There are a few things I’ll miss about Fairfield when I graduate in just a handful of days. I’ll miss being within walking distance of my friends, the amazing professors and the wonderful classes. But, possibly surprising to most, there’s one thing that I’ll miss almost as much: The Regina A. Quick Center for the Arts events.
I went to my first Quick Center Open Visions Lecture in October of 2018 to see author Micheal Lewis talk. Yes, that’s right, that Micheal Lewis. The Micheal Lewis that wrote “The Big Short”, “The Blind Side” and “Pep Boys.” He was always a hero of mine. The way he was able to tell a story so you as the reader could just slip right in. You were at the kitchen table with the characters, hearing their stories. I was unbelievably excited to hear him speak. I read his newest book, “The Fifth Risk” in just a few hours so I could ask a smart question and then my hands were shaking as I stood up and asked at the end of the lecture. It was spectacular.
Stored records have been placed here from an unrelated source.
Computed values

| formula | symmetry | case | theory | remark | result | observed |
|---|---|---|---|---|---|---|
| YIrSi3 | #107 | - | GGA-PBEsol | - | lowest optical phonon at the zone centre (negative if imaginary) 111.7 cm⁻¹ | - |
| Na3In3Se2S4 | #12 | - | SOGGA11 | - | formation energy -0.79 eV/atom | - |
| RbAuS | #63 | - | PET-OMAD-S (machine-learned potential) | - | shear modulus (Hill average) 6.42 GPa; Young's modulus (Hill average) 16.82 GPa; Poisson's ratio (Hill average) 0.309; longitudinal speed of sound in a polycrystal 1.982 km/s; transverse speed of sound in a polycrystal 1.042 km/s; elastic Debye temperature 112.4 K | - |
| Rb3KI4 | #65 | -3% biaxial strain in the (001) plane, other dimensions held | r2SCANh | - | theoretical smallest direct gap 5.115 eV | - |
| Cr3Si | #225 | +1.6% uniaxial strain along [001], other dimensions held | PBEsol+DMFT | - | largest lasting moment of a d shell in the paramagnet 0.695 μB; largest instantaneous moment of a d shell 2.136 μB; mass enhancement of the quasiparticles 1.692 | - |
| γ′-Ni3Al | #221 | +1.6% biaxial strain in the (001) plane, other dimensions held | GGA-PBEsol | - | density of states within about 0.2 eV of the Fermi level 0.910 states/eV per atom; mean Fermi velocity 2.345 10⁵ m/s; spin polarisation near the Fermi level -41.84 %; largest spin moment on one atom 0.267 μB; energy relative to the unstrained cell 7.333 meV/atom; mean in-plane stress, positive in tension 6.478 GPa | unstrained Ni3Al (cubic Cu3Au type (L1_2), Pm-3m): ordered moment 0.075 μB (for Ni, magnetisation) |
| Pt2Zn4AlSi | #187 | - | DFT-LDA | doubtful: it includes the strain energy of another functional's geometry | formation energy -0.51 eV/atom | - |
| GaAl2P3 | #156 | - | GFN1-xTB (tight binding) | - | volume 21.8 Å³/atom | - |
| InGaSSe | #160 | - | vdW-DF-cx | - | volume 25.8 Å³/atom | - |
| InGaNAs | #26 | - | GGA-PBEsol | - | lowest optical phonon at the zone centre (negative if imaginary) 62.32 cm⁻¹ | - |
| TiGeSi | #22 | - | HSE06 hybrid DFT | doubtful: it includes the strain energy of another functional's geometry | formation energy -0.49 eV/atom | - |
| In2AlGaSe4 | #121 | - | r2SCAN+SOC | - | volume 25.7 Å³/atom | - |
| Zn5NiV4O16 | #12 | - | r2SCAN meta-GGA | - | highest zone-centre vibration of the computed cell 891.6 cm⁻¹; largest spin moment on one atom 1.652 μB; energy of mixing from Zn3V2O8 and Ni3V2O8 in the Cmce structure 1.178 meV/atom | - |
| NiCu7 | #225 | on the lattice of PdCu7 | r2SCAN+rVV10 | - | net magnetic moment 0.00 μB/atom | - |
| Mg2HgZn3Se6 | #156 | - | r2SCAN meta-GGA | - | volume 25.0 Å³/atom | - |
| BaLaZn2Sb2 | #164 | - | PET-MAD-S 1.6 (machine-learned potential) | - | volume 28.8 Å³/atom | - |
| Hf4S5Te3 | #6 | - | r2SCAN+D3(BJ) | - | shortest distance from Te to its first shell of neighbours 2.872 Å; longest distance from Te to its first shell of neighbours 2.893 Å | - |
| W2Co3Al | #65 | -1.2% biaxial strain in the (001) plane | HSE06 hybrid DFT | - | density of states within about 0.2 eV of the Fermi level 0.357 states/eV per atom; energy relative to the unstrained cell 5.986 meV/atom; mean in-plane stress, positive in tension -6.253 GPa | - |
| InGa4As2Sb3 | #44 | - | PBEsol+D3(BJ) | doubtful: it includes the strain energy of another functional's geometry | formation energy -0.10 eV/atom | - |
| CsScCdCl6 | #149 | - | HSE06 hybrid DFT | - | theoretical smallest direct gap 5.187 eV; shear modulus (Hill average) 6.00 GPa; Young's modulus (Hill average) 15.90 GPa; elastic constant C11 30.94 GPa; elastic constant C12 15.38 GPa; elastic constant C13 9.79 GPa | - |
| AgAlS2 | #156 | - | DFT-LDA | - | theoretical smallest direct gap 1.919 eV | AgAlS2 (chalcopyrite, I-42d): band gap 3.13 eV |
| Ag2SiS3 | Cc | -2% uniaxial strain along [010] | r2SCAN+D3(BJ)-ATM | - | mean electronic relative permittivity 6.267; long-wavelength refractive index (mean over directions) 2.503 | - |
| BaIrNiCu | #160 | -0.8% biaxial strain in the (0001) plane | HSE06 hybrid DFT | doubtful | mean Fermi velocity 5.704 10⁵ m/s | - |
| In2Al2PSb3 | #115 | - | PET-OMAD-S (machine-learned potential) | - | formation energy -0.11 eV/atom | - |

First-principles data

cotunnite-type SrH2 (Pnma) by GGA-PBEsol -> ρ 3.471 g cm⁻³, nearest-neighbor distance averaged over all atoms 2.449 Å, unit cell dimension a 6.247 Å, unit-cell edge length b 3.813 Å, c 7.201 Å, average distance from the Sr site to its 9 nearest neighbors 2.558 Å [experiment: density 3.27 g/cm³ (distorted PbCl2 type), a = 6.361, b = 3.857, c = 7.303 Å (293 K, diffraction, on the paper's own axes)]
Ag2PtF6 (P-3m1) by r2SCAN meta-GGA (remark: without LO-TO splitting) -> highest Γ-point phonon frequency 574 cm^-1
TiLi2Al (Fm-3m) by MACE-MPA-0 (machine-learned potential) -> softest optical mode frequency at q = 0 (negative if unstable) 199.1 cm^-1
Ni8GeSi3 (Pm), -1.2% uniaxial strain along [001] by GGA-PBE -> first-shell Ni bond distance (max.) 2.867 Å, average transverse strain 0.514 %
Si9Ge3N16 (P1) by GGA-PBE -> softest optical mode frequency at q = 0 (negative if unstable) 151.5 cm^-1, average electronic part of the relative permittivity 4.514, n_avg (long-wavelength limit, mean over directions) 2.125
ZrW2 (Fd-3m), -3.6% biaxial strain in the (001) plane by PW91+SOC -> calculated band gap 0.0 eV [experiment: unstrained ZrW2 (Fd-3m): band gap 0 eV (a metal, no gap)]
Li4AgCl5 (Immm) by PET-OMat-S (machine-learned potential) -> Voigt–Reuss–Hill shear modulus 15.67 GPa, isotropic Young's modulus in the Voigt–Reuss–Hill (VRH) scheme 40.56 GPa, Poisson's ratio (Voigt–Reuss–Hill average) 0.294, polycrystalline longitudinal sound velocity 4.355 km s⁻¹, shear sound speed (polycrystalline) 2.352 km s⁻¹, Debye temperature ΘD from the average sound velocity 296.4 K
Na2O (Pn-3m) by r2SCAN meta-GGA -> volume per atom 21 Å³/atom [experiment: Na2O (Fm-3m): volume 14.25 Å³/atom (diffraction)]
InTe (C2/m) by optB88-vdW (remark: doubtful: the gap is so narrow that the bands may be crossed or inverted) -> calculated band gap 0.1 eV [experiment: InTe (I4/mcm): band gap 0.22 eV (polycrystal, optical absorption)]
BiSbSe3, sheet, +2.4% biaxial strain in its plane by GGA-PBE -> nearest-neighbor distance averaged over all atoms 2.904 Å, vertical height h between the lowest and highest atoms 6.806 Å, shortest center-to-vertex distance in the Se coordination polyhedron 2.846 Å, first-shell Se bond distance (max.) 3.115 Å
ε-CoSi, +1% biaxial strain in the (111) plane by GGA-PBE -> E(ε) − E(0) 2.641 meV per atom, direction-averaged in-plane stress σip (positive for tension) 4.009 GPa
Ga2AsBr (R3m), -1% biaxial strain in the (0001) plane by PBE0@PBE (remark: doubtful: the step to a band edge, which was taken from another method's bands, may not hold here) -> calculated band gap 2.4 eV
Sr4Co6SeO16 (Fmm2) by PBE+U -> unit cell dimension a 13.77 Å, unit-cell edge length b 13.78 Å, c 9.765 Å
PbAs2S4 (Pnma), -0.75% biaxial strain in the (010) plane by GGA-PBE -> unit cell dimension a 9.396 Å, unit-cell edge length b 3.765 Å, c 18.39 Å, ρ 4.953 g cm⁻³, nearest-neighbor distance averaged over all atoms 2.431 Å, shortest center-to-vertex distance in the S coordination polyhedron 2.285 Å [experiment: PbAs2S4 (Pnma): a = 7.89, b = 4.19, c = 19.62 Å (diffraction, on the paper's own axes); unstrained PbAs2S4 (sartorite, P21/c): density 5.05 g/cm³ (measured specific gravity)]
Nb3VCN3 (Pmm2), +1% uniaxial strain along [010] by GGA-PBE -> electronic density of states near the Fermi level (within about 0.2 eV) 0.567 states/eV per atom, E(ε) − E(0) 1.685 meV per atom, longitudinal stress in uniaxial tension (+) or compression (−) 5.440 GPa
PbCoSO (Cmcm) by RPBE -> electronic density of states near the Fermi level (within about 0.2 eV) 0.414 states/eV per atom, electron spin polarization in an energy window around EF -94.53 %, highest spin moment of any atom 2.330 μ_B
alpha-SnO (P4/nmm), +2.4% uniaxial strain along [001], other dimensions held by DFT-LDA (remark: without LO-TO splitting) -> highest Γ-point phonon frequency 470 cm^-1
Al2CS (R3m) by GGA-PBE (remark: without LO-TO splitting) -> highest Γ-point phonon frequency 717 cm^-1
LiCdF3 (Pm-3m) by GW (G0W0@LDA) -> calculated band gap 4.0 eV
β-Si3N4 (P63/m), +1.5% shear strain between [1-100] and [11-20] by GGA-PBE -> nearest-neighbor distance averaged over all atoms 1.744 Å, shortest center-to-vertex distance in the N coordination polyhedron 1.740 Å, first-shell N bond distance (max.) 1.751 Å
Ni3Cu3Sn2 (Pm) by GGA-PBE -> electronic density of states near the Fermi level (within about 0.2 eV) 0.490 states/eV per atom
HfZr3Si4 (Pm) by MS2 -> calculated band gap 0.0 eV
WTi4C5 (R-3m) by GGA-PBEsol -> electronic density of states near the Fermi level (within about 0.2 eV) 0.246 states/eV per atom
α-cristobalite SiO2 (P4_12_12) by GGA-PBEsol -> volume per atom 15 Å³/atom [experiment: volume 14.35 Å³/atom (diffraction)]
wurtzite SiGe (P63mc), +2% uniaxial strain along [1-100] by HSE06@PBE -> calculated minimum direct band gap 0.723 eV
BaSrTi2O6 (Pmm2), +2.4% uniaxial strain along [001] by SCAN -> me* 0.75 m_0
Co2GaAl (P4/mmm) by GGA-PBE -> unit cell dimension a 2.876 Å, c 5.741 Å, ρ 7.505 g cm⁻³, nearest-neighbor distance averaged over all atoms 2.487 Å, shortest center-to-vertex distance in the Co coordination polyhedron 2.485 Å, first-shell Co bond distance (max.) 2.493 Å
Ti3C2Si (P63/mmc), +0.8% biaxial strain in the (0001) plane by GGA-PBEsol -> volume per atom 12 Å³/atom [experiment: unstrained Ti3C2Si (P63/mmc): volume 12.06 Å³/atom (diffraction)]
TaFeGe (P-62m), spins alternating (0001) planes by GGA-PBEsol -> volume per atom 14 Å³/atom
AuCd (Pm-3m), on the lattice of AuZn by LDA (VWN) -> electronic density of states near the Fermi level (within about 0.2 eV) 0.220 states/eV per atom
Mg2LaTe3F (P-6m2), +2.4% biaxial strain in the (0001) plane, other dimensions held by GGA-PBEsol -> calculated minimum direct band gap 1.360 eV
2H-AlP by GGA-PBEsol -> Voigt–Reuss–Hill shear modulus 44.30 GPa, isotropic Young's modulus in the Voigt–Reuss–Hill (VRH) scheme 113.6 GPa, C11 152.4 GPa, C12 61.01 GPa, C13 45.69 GPa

Q: What does r2SCAN give for Co2Si (P63/mmc) (at 6 GPa)?
A: The lattice parameter along the a axis is 3.826 Å, the c lattice constant is 4.789 Å, the crystal density is 7.985 g/cc and the mean nearest-neighbour distance is 2.271 Å.
Experimentally, Co2Si (Pnma) at ambient pressure has a density of 7.46 g/cm³ (X-ray).

Task: estimate the r2SCAN result for Sn2Si4C5Ge (Pm) (uniaxial [100] strain of -1.2%).
Answer: lattice parameter along the a axis 4.540 Å, unit-cell parameter b 3.193 Å, c lattice constant 10.90 Å, crystal density 5.069 g/cc, mean nearest-neighbour distance 1.985 Å and minimum first-shell coordination distance d_min of Sn 2.118 Å

Q: What does PBEsol give for MgAl2S4 (Pnma) (+2.25% biaxial strain in the (010) plane)?
A: The lattice parameter along the a axis is 12.76 Å, the unit-cell parameter b is 7.092 Å, the c lattice constant is 6.042 Å, the crystal density is 2.509 g/cc, the mean nearest-neighbour distance is 2.333 Å and the minimum first-shell coordination distance d_min of S is 2.249 Å.
Experiment gives MgAl2S4 (Pnma) a = 12.511, b = 7.22, c = 5.921 Å (diffraction, on the paper's own axes).

Q: What does PBE give for Ti2SrBaSe6 (P4/mmm) (external pressure of 8 GPa)?
A: The lattice parameter along the a axis is 4.881 Å, the c lattice constant is 9.746 Å, the crystal density is 5.681 g/cc, the mean nearest-neighbour distance is 2.636 Å, the minimum first-shell coordination distance d_min of Ti is 2.427 Å and the maximum distance from Ti to its first-shell neighbors is 2.446 Å.

Q: What does PBEsol give for ZnCd2SeTe2 (P3m1) (biaxial ε_∥ = +0.75%, (0001) plane)?
A: The lattice parameter along the a axis is 4.426 Å, the c lattice constant is 10.73 Å, the crystal density is 5.693 g/cc, the mean nearest-neighbour distance is 2.645 Å, the minimum first-shell coordination distance d_min of Zn is 2.627 Å and the maximum distance from Zn to its first-shell neighbors is 2.676 Å.

Q: What does r2SCAN give for SnIn2CuAu4 (Pmm2) (external pressure of 16 GPa)?
A: The lattice parameter along the a axis is 3.085 Å, the unit-cell parameter b is 4.365 Å, the c lattice constant is 10.34 Å, the crystal density is 14.31 g/cc, the mean nearest-neighbour distance is 2.682 Å and the minimum first-shell coordination distance d_min of In is 2.562 Å.

Q: What does PBEsol give for Ta2YLaO8 (P2) (uniaxial [001] strain of -0.8%)?
A: The lattice parameter along the a axis is 5.208 Å, the unit-cell parameter b is 5.572 Å, the c lattice constant is 5.336 Å, the crystal density is 7.749 g/cc, the mean nearest-neighbour distance is 1.991 Å and the minimum first-shell coordination distance d_min of Y is 2.278 Å.

Q: What does PBEsol give for Sn3Cu2Ni6Pd (P-3m1)?
A: The lattice parameter along the a axis is 4.192 Å, the c lattice constant is 10.32 Å, the crystal density is 9.963 g/cc, the mean nearest-neighbour distance is 2.522 Å, the minimum first-shell coordination distance d_min of Ni is 2.498 Å and the maximum distance from Ni to its first-shell neighbors is 3.135 Å.

Task: estimate the rev-vdW-DF2 result for PbMgO2 (P4mm).
Answer: lattice parameter along the a axis 3.992 Å, crystal density 6.242 g/cc and mean nearest-neighbour distance 2.104 Å

Q: What does PBEsol give for nickel(II) tungstate (NiWO4) (P2/c) (uniaxial [001] strain of +1.5%)?
A: The lattice parameter along the a axis is 4.507 Å, the unit-cell parameter b is 5.602 Å, the c lattice constant is 4.966 Å, the crystal density is 8.119 g/cc, the mean nearest-neighbour distance is 1.883 Å and the minimum first-shell coordination distance d_min of W is 1.813 Å.
As measured, NiWO4 (P2/c) has a = 4.6, b = 5.666, c = 4.912 Å (powder X-ray diffraction, on the paper's own axes).

Q: What does PBE give for Co4Nb3Ti (P4/mmm) (biaxial ε_∥ = +1%, (001) plane)?
A: The lattice parameter along the a axis is 6.180 Å, the c lattice constant is 3.010 Å, the crystal density is 8.122 g/cc, the mean nearest-neighbour distance is 2.624 Å, the minimum first-shell coordination distance d_min of Nb is 2.654 Å and the maximum distance from Nb to its first-shell neighbors is 3.090 Å.

Q: What does PBEsol give for wurtzite aluminium antimonide (biaxial ε_∥ = +0.75%, (0001) plane)?
A: The lattice parameter along the a axis is 4.382 Å, the c lattice constant is 7.132 Å, the crystal density is 4.165 g/cc, the mean nearest-neighbour distance is 2.680 Å, the minimum first-shell coordination distance d_min of Al is 2.680 Å and the maximum distance from Al to its first-shell neighbors is 2.681 Å.
Experimentally, unstrained AlSb (cubic, F-43m) has a density of 4.26 g/cm³ (298 K).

As I was writing mostly reviews for The Mirror at the time, I’d attend many more Quick Center events in the 2018-2019 season. I attended Barry Barnes’ lecture on his book “Everything I Know About Business I Learned From the Grateful Dead.” I saw Khizr Khan, the father of the fallen soldier who made headlines in 2016 when he waved his pocket Constitution and told then Presidential candidate Donald Trump to read it. I attended one of the most life-changing performances with just a small group of other guests, “Radicals in Miniature” on how AIDS impacted the lives of those living in NYC in the 1980s. Then I finished the year with the Russian National Ballet’s performance of “Swan Lake.” All of that just in one school year. Further, all of that for either completely free or just $5.
There’s something special about learning through experience. There are things these great thinkers and artists have said that have stuck with me more than anything I’ve heard in a classroom setting. Yet, it’s an experience that my fellow students just seem uninterested in taking advantage of. There have been many of these events where there are just seas of empty seats all around me. I’ll always remember, in that completely life-changing “Radicals in Miniature” performance, that the box office people had to sit in the audience just to look like they were more people than there actually were.
The thing is, I fully understand that we’re all busy. Up until this semester I didn’t even have time to sleep much less attend an over two hour long event. But… you make time sometimes. If I discovered I had a free Thursday evening one week, I’d look through the schedule and see if there’s anything popping out as particularly interesting. I’d drag my friends and roommates with me and though they’d begin the night with a lot of complaints, eventually there’d be more tickets bought and more plans for future events. If our Jesuit education is about the mission to learn in and out of the classroom, I can’t urge you enough that the Quick Center events are the best place to do this.